Generative Adversarial Networks (GANs) have recently sparked an increasing amount of interest, as they can generate images of faces that look convincingly real. What else are they capable of, what risks could they pose in the long run, and what do they have in common with the emerging internet in the 1990’s? We interviewed ML Conference speaker Xander Steenbrugge.

Editorial Team: In the abstract for your ML Conference session “Generative Media – an Emerging Industry”, you wrote that one of the most beautiful ideas in the Deep Learning Revolution of the past decade was the invention of Generative Adversarial Networks (GANs). So, would you first explain what GANs are essentially?

A new industry of generative media will emerge over the next decade.

Xander Steenbrugge: GANs, or Generative Adversarial Networks, are a totally new approach to generative models, invented by Ian Goodfellow in 2014. In contrast to, say, classification models which classify images into categories, generative models can generate completely novel images – or any kind of data for that matter – by first learning what that data usually looks like from a dataset.

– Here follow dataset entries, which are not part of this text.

O 2a 0.247 0.857 0.707
O 2a 0.830 0.806 0.715
O 2a 0.503 0.951 0.615
O 2a 0.067 0.416 0.774
Si has 4 O at 1.59–1.63 Å; Sn has 3 O at 2.03–2.29 Å; Ge has 4 O at 1.75 Å.
By those neighbours, the Si polyhedra share corners with one another and form chains; the Sn polyhedra share corners with one another and form chains; no two Ge share an anion. All the bonds between cations and anions together form a three-dimensional network.
Volume 14.86 Å³/atom. Energy +6.8 meV/atom above DFT's lowest, where the learned potential had +5.3 above its own lowest of these.
On the final k-mesh, 5×3×3, the largest force is 0.019 eV/Å.
The gap is 4.02 eV, and direct.
The valence top lies at B, and is, by the weights at the k-mesh's own edge, 54% O p, 24% Sn s and 17% Sn p. Its inverse masses along x, y and z are 0.13, 0.20 and 0.04 per electron mass.
The conduction bottom lies at B, and is, by the weights at the k-mesh's own edge, 31% Sn p, 25% O s, 20% O p, 15% Ge s and 6% Si s. Its inverse masses along x, y and z are 1.34, 1.55 and 1.34 per electron mass.
The relaxation and the bands in r²SCAN+rVV10 took 2333 s on 16 CPU cores (AMD EPYC).
In our DFT code, on that code's own k-mesh, r²SCAN without rVV10 gives a gap of 4.09 eV and the hybrid with 35.3% exact exchange 6.56 eV. That share is 1/ε∞, with ε∞ = 2.83 from r²SCAN's linear response for F1-1, since this one's own ε∞ wasn't calculated. Adding the shift gives 6.50 eV.

S737, an ordered state of polymorph S738, has 28 atoms in the cell that was calculated.
Relaxed:
P-1; a 4.902, b 8.340, c 10.923, α 70.4, β 88.6, γ 89.8
Si 2i 0.238 0.485 0.747
Si 2i 0.152 0.803 0.818
Si 2i 0.271 0.704 0.111
Sn 2i 0.626 0.698 0.500
Ge 2i 0.336 0.964 0.243
O 2i 0.922 0.426 0.777
O 2i 0.582 0.639 0.137
O 2i 0.247 0.897 0.113
O 2i 0.314 0.983 0.771
O 2i 0.182 0.701 0.971
O 2i 0.166 0.157 0.218
O 2i 0.268 0.682 0.739
O 2i 0.652 0.516 0.394
O 2i 0.712 0.193 0.608
Si has 4 O at 1.61–1.62 Å; Sn has 3 O at 2.08–2.22 Å; Ge has 4 O at 1.72–1.77 Å.
By those neighbours, the Si polyhedra share corners with one another and form chains; the Sn polyhedra share edges with one another and form isolated groups; no two Ge share an anion. All the bonds between cations and anions together form a three-dimensional network.
Volume 15.02 Å³/atom. Energy +9.1 meV/atom above DFT's lowest, where the learned potential had +5.3 above its own lowest of these.
On the final k-mesh, 5×3×3, the largest force is 0.020 eV/Å.
The gap is 3.59 eV, and the smallest direct one 4.04 eV.
The valence top lies at Y, and is, by the weights at the k-mesh's own edge, 55% O p, 24% Sn s and 18% Sn p. Its inverse masses along x, y and z are 0.73, 0.09 and 0.00 per electron mass.
The conduction bottom lies at Z, and is, by the weights at the k-mesh's own edge, 47% Sn p, 24% O s, 14% O p, 6% Ge s and 5% Si s. Its inverse masses along x, y and z are 1.58, 1.39 and 1.42 per electron mass.
The relaxation and the bands in r²SCAN+rVV10 took 7388 s on 16 CPU cores (Intel(R) Xeon(R) Processor).
In our DFT code, on that code's own k-mesh, r²SCAN without rVV10 gives a gap of 3.65 eV and the hybrid with 35.3% exact exchange 6.01 eV. That share is 1/ε∞, with ε∞ = 2.83 from r²SCAN's linear response for F1-1, since this one's own ε∞ wasn't calculated. Adding the shift gives 5.95 eV.

S738, an ordered state, has 28 atoms in the cell that was calculated.
Relaxed:
P1; a 4.906, b 8.356, c 10.971, α 70.2, β 88.8, γ 89.7
Si 0.434 0.417 0.555
Si 0.974 0.901 0.628
Si 0.112 0.794 0.919
Si 0.530 0.300 0.847
Si 0.023 0.110 0.990
Si 0.942 0.645 0.498
Sn 0.887 0.295 0.234
Sn 0.647 0.895 0.241
Ge 0.601 0.562 0.977
Ge 0.481 0.091 0.485
O 0.601 0.086 0.336
O 0.552 0.406 0.125
O 0.441 0.300 0.706
O 0.073 0.898 0.767
O 0.431 0.755 0.951
O 0.336 0.172 0.959
O 0.839 0.230 0.875
O 0.952 0.614 0.964
O 0.133 0.051 0.514
O 0.126 0.478 0.514
O 0.651 0.947 0.615
O 0.624 0.583 0.522
O 0.514 0.493 0.848
O 0.999 0.912 0.000
O 0.027 0.718 0.612
O 0.545 0.303 0.470
O 0.916 0.110 0.131
O 0.969 0.790 0.358
Si has 4 O at 1.60–1.63 Å; Sn has 3 O at 2.06–2.22 Å; Ge has 4 O at 1.72–1.77 Å.
By those neighbours, the Si polyhedra share corners with one another and form sheets; the Sn polyhedra share edges with one another and form isolated groups; no two Ge share an anion. All the bonds between cations and anions together form a three-dimensional network.
Volume 15.11 Å³/atom. Energy +9.6 meV/atom above DFT's lowest, where the learned potential had +5.4 above its own lowest of these.
On the final k-mesh, 5×3×3, the largest force is 0.034 eV/Å.
The gap is 3.50 eV, and the smallest direct one 3.90 eV.
The valence top lies at T_2, and is, by the weights at the k-mesh's own edge, 54% O p, 24% Sn s and 18% Sn p. Its inverse masses along x, y and z are 0.66, 0.10 and 0.02 per electron mass.
The conduction bottom lies at Z, and is, by the weights at the k-mesh's own edge, 43% Sn p, 24% O s, 16% O p, 10% Ge s and 4% Si s. Its inverse masses along x, y and z are 1.55, 1.29 and 1.39 per electron mass.
The relaxation and the bands in r²SCAN+rVV10 took 3103 s on 16 CPU cores (AMD EPYC).
In our DFT code, on that code's own k-mesh, r²SCAN without rVV10 gives a gap of 3.57 eV and the hybrid with 35.3% exact exchange 5.94 eV. That share is 1/ε∞, with ε∞ = 2.83 from r²SCAN's linear response for F1-1, since this one's own ε∞ wasn't calculated. Adding the shift gives 5.88 eV.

This entire process usually happens completely unsupervised, i.e. without needing any labels.

Editorial Team: Could you explain how a GAN works in general?

Xander Steenbrugge: The central idea is that a GAN has two neural networks that are adversaries of each other. On the one hand, the Generator tries to create an image that looks as real as possible. The second model, the Discriminator, gets to see an image that could come from two sources: it’s either a real image from an actual dataset, or a fake image coming from the Generator. It then has to learn to see the difference and this learning signal is used to improve both the Generator and the Discriminator. If one can keep these two models balanced, the end result is a Generator that can generate images which look very similar to the actual dataset that was used during training.

Generated images – and how we can spot them

Editorial Team: Which different types of media can GANs deal with, and are they better suited for a certain type?

Xander Steenbrugge: The most impressive results from using GANs have been demonstrated in the image domain. The reason is that convolutional networks are simply very, very good. However, the core idea behind GANs can, in principle, be applied to many different data types such as audio or text.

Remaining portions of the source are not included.